• Problem description:
Using the email exchange about Julia, answer these questions.
(a) Which three concerns, given in quotation marks, does the reply say such issues are rate-limited by?
(b) For which release does the reply hope to have the Julia superbundle?
(c) How many lines long is the toy script that Christian Peel mentions?

---------- Quoted passage

Thanks for the comments. Many of these things are on the radar, and
contributions are very much welcome and encouraged. As is often the case in
open source projects at a relatively early stage, such issues are not
technically blocked so much as rate-limited by concerns like "graduation",
"tenure", and "sleep". So every little bit helps :) To address a couple
points:

Compile time - yes, this is everyone's major peeve. there are several open
issues you can read on the julia github tracker. basically there are
parallel efforts (including improvements already on 0.4-dev and a number of
open PRs) - towards improved caching (general and module-level), and
towards compiler improvements (there is an issue called 'compiler
improvement tracker')

Reloading - see https://github.com/malmaud/Autoreload.jl and
http://junolab.org/. the general plan is to make a Julia superbundle with
more of these nice things packaged together for one-click-install.
hopefully we will have that for the 0.4 release.

* Is there anything like Matlab's 'format'?

Not sure exactly, but probably @printf does something similar

Line numbers - there are several open issues about this, and various pull
requests to both Julia and LLVM to improve the situation.

I think there might be an open issue or even a PR about getting the
`str<ctrl-p>` behavior.
Ctrl-p/n work to step through history, without typing ctrl-r


On Sat, Nov 22, 2014 at 10:24 PM, Christian Peel <[email protected]> wrote:

> Hi all,
>
> I'm excited about Julia because of the speed and open nature of the
> language.  I have a couple of suggestions from the past couple of days of
> my time with the language:  (1) decrease the JIT time to allow faster code
> changes, (2) automatically detect changed files and reload them, again to
> allow developers to change their code quicker.    Combine that with the
> integrated debugger that I believe is coming soon, and I think Julia will
> be much more appealing.
>
> Here are some questions:
> * Have any plans been made on allowing Julia to automatically notice that
> a file has changed and reload it?  What is the normal development technique
> for Julia developers? I typically write some code, test it, write some
> more, and test it again.  For julia, do you just 'include' or 'reload'
> every time you change a file?
> * It can take a long time (10 seconds on my 2013 Macbook Pro) to do the
> JIT (I guess that's what it's doing) the first time I run my simple
> 500-line toy script after loading it; Putting this in the middle of
> developing high-level code is really awkward.  Can you do anything to bring
> this down?

--------------------
---------- Supplied material

Rough figures, taken from calculations and perturbed at random.

The transition level above valence band (+1/0) that approximate r2SCAN meta-GGA assigns to a nearest-neighbor Cl_S–C_S pair in molybdenite (molybdenum disulfide) (P63/mmc, #194) is about 0.03 eV.
The predicted electron barrier from the lower sheet into the upper for a MoSeTe/PtTeSe van der Waals heterostructure, using approximate r2SCAN+rVV10 with HSE06 band edges, is 1.15 eV.
With exchange and correlation described by approximate HSE06 hybrid DFT, the transition level above valence band (+4/+3) for a nearest-neighbor V_C–V_C pair in 3C-silicon carbide (F-43m, #216) is 0.5 eV.
Approximate r2SCAN meta-GGA puts the solute-vacancy binding energy (positive if they attract) for vacancy-mediated Nb diffusion on the Ta sublattice in tantalum (Im-3m, #229, bcc) at 0.0 eV.
Approximate HSE06 hybrid DFT migration barrier (within the (0 0 1) plane) for Ar hopping between interstitial positions in silicon carbide (P63mc, #186, 4H, neutral) (remark: At the highest saddle the closed shell isn't the lowest electronic state): 2.03 eV.
Approximate r2SCAN with HSE06 band edges | VIr3 on AlGaN2(000-1) (remark: this method failed its lab check) | electron barrier | 2.74 eV
For the electron barrier from the lower sheet into the upper for a GaS/WSi2N4 van der Waals heterostructure, the approximate r2SCAN+rVV10 with HSE06 band edges value is about -0.67 eV.
The table lists the approximate HSE06+SOC hole barrier from the first layer into the second for the Hg0.3125Mg0.6875S0.5Te0.5/In0.25Al0.75As0.1875Sb0.8125 heterojunction, (110) orientation, at the in-plane lattice constant of InAs as -0.8 eV.
Note on a nearest-neighbor H_i–O_N pair in h-boron nitride (remark: O_N–H_i(+2) is lower with its parts further apart): transition level above valence band (+2/+1) with approximate r2SCAN meta-GGA is about -0.5 eV.
This section concerns Be substituting for Al or In at the In0.5Al0.5As/InP(001) interface (1.43 x 10^14 cm^-2), whose segregation energy (from the interior of InP) in approximate HSE06 hybrid DFT is about -0.15 eV.
With approximate r2SCAN meta-GGA, the partition energy (inside In0.25Ga0.75N less inside GaN) for Zn substituting for Ga or In at the In0.25Ga0.75N/GaN(0001) interface (2.85 x 10^14 cm^-2) is -0.16 eV.
The approximate r2SCAN+rVV10 with HSE06 band edges prediction for the electron barrier from the lower sheet into the upper of Sb2Te2Se on HfS2 is 0.1 eV.
Turning to crystalline Nb3Be on amorphous ZrO2, with 7 interfacial O atoms per nm² (remark: a learned potential made the glass), the approximate r2SCAN meta-GGA unrelaxed work of separation amounts to about 3.73 J/m².
This section concerns the hexagonal BeO (0001)A/orthorhombic perovskite GdGaO3 (110) heterojunction (remark: 4f levels left out), whose valence offset (film less substrate) in approximate r2SCAN+rVV10 with HSE06 band edges is 0.32 eV.
For the metastable transition level above valence band (+1/0) of a nearest-neighbor S_N–O_N pair in aluminum nitride, approximate PBE0 yields 4.81 eV.
Entry for Cl (interstitial) at the boundary between the Si0.5Ge0.5 layer and the underlying Si(001) (1.69 x 10^14 cm^-2) (remark: the alloy is an ordered stand-in): approximate HSE06 hybrid DFT partition energy (inside Si0.5Ge0.5 less inside Si) = -0.1 eV.
Estimated electron barrier for the HfO2 (210) (polar orthorhombic hafnia structure)/Pb (001) interface (approximate r2SCAN+rVV10 with HSE06 band edges): 2.5 eV.

Machine-learning estimates, not calculations

monoclinic HfO2, Cu on Hf's site next to La on Hf's site by estimated HSE06 (remark: shallow levels aren't counted) -> -3/-4 ionization level above the VBM 3.52 eV
zinc-blende InP in F-43m, Mg_In-Sc_In complex by estimated HSE06 -> complex binding energy with E_F at the conduction band's bottom -0.02 eV
cuprite (Cu2O), F_i defect directly beside S on the O sublattice by estimated HSE06 -> fixed-charge binding energy (q = -1) 0.16 eV
rock-salt MgO, Mn_Mg substitutional defect adjacent to the Na-on-Mg substitution by ML-HSE06 (remark: shallow levels aren't counted) -> -1/-2 level, VBM-referenced 6.31 eV
rhombohedral YOF, +3 state of interstitially diffusing Fe by ML-predicted r2SCAN -> migration energy 2.23 eV
tetragonal GeO2, complex of a single Sc atom replacing Ge and the H_i defect at nearest-neighbour separation by ML-predicted HSE06 (remark: shallow levels aren't counted) -> energy of the +1/0 transition above the valence band top 0.23 eV
Rh in Fm-3m, vanadium migration by the vacancy mechanism, fcc, on Rh's site, paired with a vacancy of Rh by ML-estimated DFT-r2SCAN -> migration barrier 1.68 eV
TaC in Fm-3m, strontium hopping via vacancies, rock-salt, on Ta's site, paired with a vacancy of Ta by ML-predicted r2SCAN -> energy barrier for diffusion (excluding formation) 4.69 eV
bixbyite In2O3, Lu on In's site next to S on O's site by ML-estimated HSE06 (remark: shallow levels aren't counted) -> distance of the +4/+2 level below the conduction band 1.74 eV
CaF2 in Fm-3m, vacancy on the fluorine site beside substitutional gallium on the calcium sublattice by ML-HSE06 (remark: shallow levels aren't counted) -> energy of the -2/-3 transition above the valence band top 9.22 eV
fluorite-type NiSi2, vacancy-assisted Co on Si sites (with V_Si) by ML-predicted r2SCAN -> migration barrier 1.8 eV
hafnon, HfSiO4, nearest-neighbour configuration of Si occupying one O site and Ge occupying one Si site by ML-HSE06 -> binding energy of the -4 complex 0.15 eV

Estimated by a model fitted to DFT

compound, space group, case, theory, remark, result
silicon, -, complex of carbon in place of one silicon atom and magnesium substituting for silicon, estimated HSE06, -, binding energy (positive if they attract) (C_Si(0) + Mg_Si(-1) → C_Si–Mg_Si(-1)) 1.03 eV
diamond-cubic Ge, -, Cr_i defect next to the C_Ge substitutional defect, estimated HSE06, shallow levels aren't counted, transition level above valence band (+1/0) 0.49 eV
α-quartz SiO2, -, vacant O site beside Sc substituting for Si, ML-estimated HSE06, -, fixed-charge binding energy for Sc_Si(-1) + v_O(0) → Sc_Si–v_O(-1) 0.4 eV
monoclinic HfO2, P21/c, K_Hf-Ti_Hf pair, ML-estimated HSE06, shallow levels aren't counted, -3/-4 thermodynamic level (from VBM) 4.75 eV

The numbers that follow are not calculations or measurements: all are machine-learned estimates of what the specified method would give. Some random noise has been added.

With exchange and correlation described by estimated r2SCAN, the best-site segregation energy for P substituting for Ge at the plane of contact between amorphous TiZrO4 and Ge(001) (remark: an idealized interface; a learned potential made the glass) is about -1.29 eV.
Result for a defect pair in Si with Mn at an interstitial site next to a substitutional Hf atom, estimated HSE06 level, neutral-state binding energy: about 1.4 eV.
The estimated HSE06 value of the pair binding energy for SiGe containing one Au atom in an interstitial position and the Sr_Ge substitutional defect as nearest neighbours (remark: all defects neutral) is 2.7 eV.
Note that the estimated HSE06 neutral-pair binding energy for Mn at an interstitial site and the N interstitial side by side in germanium is 2.69 eV.

Machine-learning estimates, not calculations

baddeleyite (ZrO2), Ag_Zr-Mo_Zr pair / ML-predicted HSE06 / binding energy (positive if they attract) (Ag_Zr(-3) + Mo_Zr(+2) → Ag_Zr–Mo_Zr(-1)) 1.54 eV
silicon, N replacing a Si atom next to substitutional O on the Si sublattice / estimated HSE06 / binding energy (positive if they attract) (N_Si(0) + O_Si(0) → N_Si–O_Si(0)) 2.67 eV
α-quartz SiO2, nearest-neighbor pair of interstitial fluorine and interstitial chromium / ML-HSE06 / binding energy of the neutral pair 4.38 eV
rock-salt MgO, H atom at an interstitial site beside Be in place of one Mg atom / ML-predicted HSE06 / binding energy with the Fermi level at mid-gap 1.17 eV
wurtzite ZnO, Cd_Zn substitution paired with an Y_Zn substitution / surrogate HSE06 / binding energy at E_F = mid-gap 0.06 eV
beta-Si3N4 [P63/m], Li atom occupying a Si site next to Nb at a Si site / estimated HSE06 / equilibrium binding energy at the conduction band's bottom -1.15 eV
wurtzite AlN, Ta on Al's site next to interstitial Cl / surrogate HSE06 / charge-neutral pair binding energy 2.67 eV
2H-MoS2 [P63/mmc], complex of a vacant S site and a Na interstitial / ML-HSE06 / binding energy for E_F pinned at the valence band's top 0.32 eV
cubic ZnSe, Ni_Zn-P_Zn complex / ML-HSE06 / binding energy (positive if they attract) (Fermi level at the conduction band's bottom) 0.03 eV
4H-SiC, single Ta atom replacing Si next to B occupying one Si site / ML-HSE06 / neutral complex dissociation energy 2.72 eV
h-BN, vacancy on the N site beside a N atom occupying a B site / ML-HSE06 / binding energy (positive if they attract) (N_B(-1) + v_N(-1) → N_B–v_N(-2)) 3.25 eV
diamond, nearest-neighbor pair of a Fe_i interstitial and substitutional O on the C sublattice / estimated HSE06 / binding energy for O_C(0) + Fe_i(0) → O_C–Fe_i(0) 4.48 eV
ZB GaAs, single As atom replacing Ga immediately neighbouring the V_Ga defect / ML-predicted HSE06 / energy lowering upon pairing, As_Ga(+2) + v_Ga(-1) → As_Ga–v_Ga(+1) 0.99 eV
rhombohedral LaAlO3 [R-3c], substitutional Ca on the La site adjacent to Sn occupying one Al site / estimated HSE06 / binding energy (positive if they attract) (Ca_La(-1) + Sn_Al(0) → Ca_La–Sn_Al(-1)) 0.09 eV
wurtzite GaN, nearest-neighbour pair of substitutional Mo on the Ga site and Br substituting for N / ML-predicted HSE06 / binding energy of the +3 complex -0.69 eV
hexagonal La2O3, nearest-neighbour configuration of an interstitial Cl atom and a single Cu interstitial / surrogate HSE06 / binding energy (attraction positive) for Cl_i(+1) + Cu_i(+2) → Cl_i–Cu_i(+3) 0.1 eV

Calculated results with some random noise added

Within approximate HSE06, a B-on-Si substitution paired with a B-on-C substitution in beta-silicon carbide is found to have a (−/2−) CTL above the VBM of 1.46 eV. Within approximate HSE06, an interstitial H atom paired with a Mo-on-In substitution in bixbyite indium oxide (Ia-3) is found to have a (3+/2+) CTL below the CBM of 0.26 eV. Within approximate HSE06, an interstitial H atom paired with an Al-on-Hf substitution in monoclinic hafnium oxide (P21/c) is found to have a (0/2−) CTL above the VBM of 4.2 eV. Within approximate HSE06, Zn on Ga's site next to Zn on Ga's site in InGaZnO4 (P2/m) (an ordered alloy) is found to have an E_bind (neutral defects, positive means attraction) of 0.13 eV.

Estimated by a model fitted to DFT

surrogate r2SCAN+rVV10 gives Fm-3m PbTe(100) on P-3m1 SrMg2As2(0001) a work per unit area to separate the interface into two free surfaces of 0.5 J m⁻².
surrogate r2SCAN+rVV10 predicts that a film of tetragonal Hf₃Ge₂(100) on rhombohedral LiPb(101̄1) has a work per unit area to separate the interface into two free surfaces of 2.1 J m⁻².
surrogate r2SCAN+rVV10 predicts that a film of hexagonal Tc(101̄0) on monoclinic ScTaO₄(010) (remark: this method failed a lab check: work of separation) has a work per unit area to separate the interface into two free surfaces of 1.4 J m⁻².
surrogate r2SCAN+rVV10 predicts that Fd-3m Si(111) on F-43m LiZnN(110) has a work per unit area to separate the interface into two free surfaces of 2.2 J m⁻².
surrogate r2SCAN+rVV10 predicts that a film of cubic TaIr₃(110) on orthorhombic SrHfO₃(010) (remark: this method failed a lab check: work of separation) has a work per unit area to separate the interface into two free surfaces of 2.6 J m⁻².
surrogate r2SCAN+rVV10 predicts that a film of orthorhombic PtSi(100) on monoclinic InGa₃N₄(010) [wurtzite (11-20)] (remark: this method failed a lab check: work of separation) has a work per unit area to separate the interface into two free surfaces of 2.5 J m⁻².
surrogate r2SCAN+rVV10 predicts that a film of cubic Mo₃Ga(110) on cubic K₂SnCl₆(110) (remark: this method failed a lab check: work of separation) has a work per unit area to separate the interface into two free surfaces of 1.8 J m⁻².
surrogate r2SCAN+rVV10 predicts that Pm-3m ThRh3(111) on Fm-3m Pt(111) has a work per unit area to separate the interface into two free surfaces of 4 J m⁻².
surrogate r2SCAN+rVV10 gives Fd-3m C(100) on Fm-3m GeTe(110) a work per unit area to separate the interface into two free surfaces of 2.4 J m⁻².
surrogate r2SCAN+rVV10 predicts that a film of orthorhombic ScGe₂(010) on hexagonal Ta₄AlC₃(0001) has a work per unit area to separate the interface into two free surfaces of 4.4 J m⁻².
surrogate r2SCAN+rVV10 gives a film of hexagonal Ho(0001) on α-Cr₂O₃(0001) (remark: this method failed a lab check: work of separation) a work per unit area to separate the interface into two free surfaces of 3.4 J m⁻².
surrogate r2SCAN+rVV10 gives a film of cubic YZn(100) on rhombohedral Ga₂O₃(0001) (remark: this method failed a lab check: work of separation) a work per unit area to separate the interface into two free surfaces of 2.9 J m⁻².
surrogate r2SCAN+rVV10 gives a film of cubic LuMg(100) on chalcopyrite AgGaTe₂(101) (remark: this method failed a lab check: work of separation) a work per unit area to separate the interface into two free surfaces of 2.4 J m⁻².
surrogate r2SCAN+rVV10 gives a film of hexagonal NbN(101̄0) on L10 MnPt(110) a work per unit area to separate the interface into two free surfaces of 2.5 J m⁻².
surrogate r2SCAN+rVV10 gives a film of cubic Si(100) on orthorhombic RuGa₂(111) a work per unit area to separate the interface into two free surfaces of 2 J m⁻².
surrogate r2SCAN+rVV10 gives a film of cubic Rb₂TeCl₆(111) on InSe(0001) (P6̄m2) a work per unit area to separate the interface into two free surfaces of 0.2 J m⁻².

These calculated values have been blurred a little, so none is exact

According to approximate HSE06, a nearest-neighbor N$_{O}$–C$_{O}$ pair in polar orthorhombic hafnium oxide (Pca2$_1$, no. 29) has a binding energy E$_b$ (E$_F$ = E$_v$ + E$_g$/2, energy cost of separating the pair) of 2.39 eV.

This document contains no calculations or measurements, only machine-learned estimates of what each named method would give. Some random noise has been added.

For a system consisting of an added B atom on top of the layer as a nearest neighbour of an added F atom on top of the layer in monolayer MoSe2, the ML-estimated HSE06 pair binding energy (neutral charge states, negative if unbound) is about 3.5 eV.
The entry for an interface holding a sheet density of 9.9e14 H atoms per cm² between Os(0001) and ZnO(10-10) (wurtzite structure) (remark: this method failed a lab check: a work of adhesion's change between two substrates) records the ML-estimated r2SCAN+rVV10 separation energy per unit area (after relaxation, impurity kept on the side that minimizes the energy) as 1.22 J/m2.
We consider one Ag atom in place of a host Zn atom in the first coordination shell of H at a site normally held by S in zinc-blende ZnS, for which the ML-estimated HSE06 neutral complex binding energy is 1.8 eV.
In the case of a pair of adjacent defects in Si comprising substitutional Na and the Sn_Si substitutional defect, the pair binding energy (energy of the isolated neutral defects minus that of the neutral pair) from ML-estimated HSE06 is 1.0 eV.
For the pair dissociation energy (energy needed to split the neutral pair into isolated neutral defects) of the 1NN complex of one Ag atom in an interstitial position with one Sc atom in place of a host Ga atom in InGaZnO4 (P2/m), ML-estimated HSE06 yields 0.3 eV.
We consider Re occupying one In site and one Zr atom in an interstitial position on neighbouring sites in InGaAs2 (P-4m2), for which the ML-estimated HSE06 neutral-state binding energy is 0.97 eV.
Checked the ML-estimated r2SCAN segregation energy per atom (most stable interface position minus a position inside the semiconductor) for the amorphous Si0.6Ca0.4O1.16N0.29/SiGe(001) heterointerface hosting As on the Si sublattice (remark: an idealized interface; a learned potential made the glass) and got about -0.5 eV.
With exchange and correlation described by ML-estimated HSE06, the neutral-state binding energy for a complex of Hf occupying one Ge site and an interstitial Zn atom at nearest-neighbour separation in SiGe is about 1.78 eV.
The ML-estimated HSE06 value of the total vacancy-dopant binding energy for a vacancy whose nearest neighbours include one Be and three Zn in Ge (Fd-3m) (remark: all defects neutral) is about 3.31 eV.
Within the ML-estimated r2SCAN approximation, the segregation energy (dopant energy at the best interface site minus that inside the semiconductor) for a single Ta interstitial at the buried interface of Ca5Ge3-covered Ge(001) (remark: an idealized interface) takes the value about -1.58 eV.
Based on ML-estimated HSE06, the defect-pair binding energy (all species neutral, positive for attraction) for the nearest-neighbour pair of Si occupying one B site and the B monovacancy in BAs (F-43m) is estimated at about 1.3 eV.
Applied to a pair of adjacent defects in C comprising Mg occupying one C site and substitutional Se, ML-estimated HSE06 gives the pairing energy (isolated neutral defects minus neutral pair, positive if bound) as 6.7 eV.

--------------------

• Result of the exercise:
(a) "graduation", "tenure", and "sleep"
(b) The 0.4 release
(c) 500 lines